Verse 31. - Of the Philistines. This is an isolated movement of the Philistines, alluded to in Judges 10:11, but of which we have no further details. In Judges 10:6 we read of Israel worshipping the gods of the Phllistines, and of an alliance between the Ammonites and Philistines to vex Israel; but the precise connection between the events of the two chapters, or the exact time when either occurred, cannot be determined with certainty. Nothing more is known of Shamgar, except the mention of him in Deborah's song (Judges 5:6).

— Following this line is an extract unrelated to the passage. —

crystal & symmetry & case & functional & remark & result \\
\hline
Tl3AsS3 & R3m & - & ML-r2SCAN and r2SCAN+rVV10 & - & static relative permittivity 22.3 \\
wurtzite-derived Zn3WN4 & - & neutral point defect V_W, W-rich & ML-r2SCAN meta-GGA & - & formation energy 8.54 eV \\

Judges 3:31After him (Ehud) was, i.e., there rose up, Shamgar the son of Anath. He smote the Philistines, who had probably invaded the land of the Israelites, six hundred men, with an ox-goad, so that he also (like Othniel and Ehud, Judges 3:9 and Judges 3:15) delivered Israel. הבּקר מלמד, ἁπ. λεγ., signifies, according to the Rabbins and the ancient versions, an instrument with which they trained and drove oxen; and with this the etymology agrees, as למד is used in Hosea 10:11 and Jeremiah 31:18 to denote the training of the young ox. According to Rashi, בּקר מלמד is the same as דּרבן, βούκεντρον, in 1 Samuel 13:21. According to Maundrell in Paulus' Samml. der merkw. Reisen nach d. Or. i. p. 139, the country people in Palestine and Syria use when ploughing goads about eight feet long and six inches in circumference at the thick end. At the thin end they have a sharp point to drive the oxen, and at the other end a small hoe, to scrape off any dirt that may stick to the plough. Shamgar may have smitten the Philistines with some such instrument as this, just as the Edonian prince Lycurgus is described by Homer (Il. vi. 135) as putting Dionysius and the Bacchantines to flight with a βουπλήξ. Nothing is recorded about the descent of Shamgar, either here or in the Song of Deborah, in Judges 5:6. The heroic deed recorded of him must be regarded, as O. v. Gerlach affirms, as "merely the result of a holy inspiration that suddenly burst forth within him, in which he seized upon the first weapon that came to his hand, and put to flight the enemy when scared by a terror for God, just as Samson did on a later occasion." For he does not seem to have secured for the Israelites any permanent victory over the Philistines. Moreover, he is not called judge, nor is the period of his labours taken into account, but in Judges 4:1 the renewed apostasy of Israel from the Lord is dated from the death of Ehud.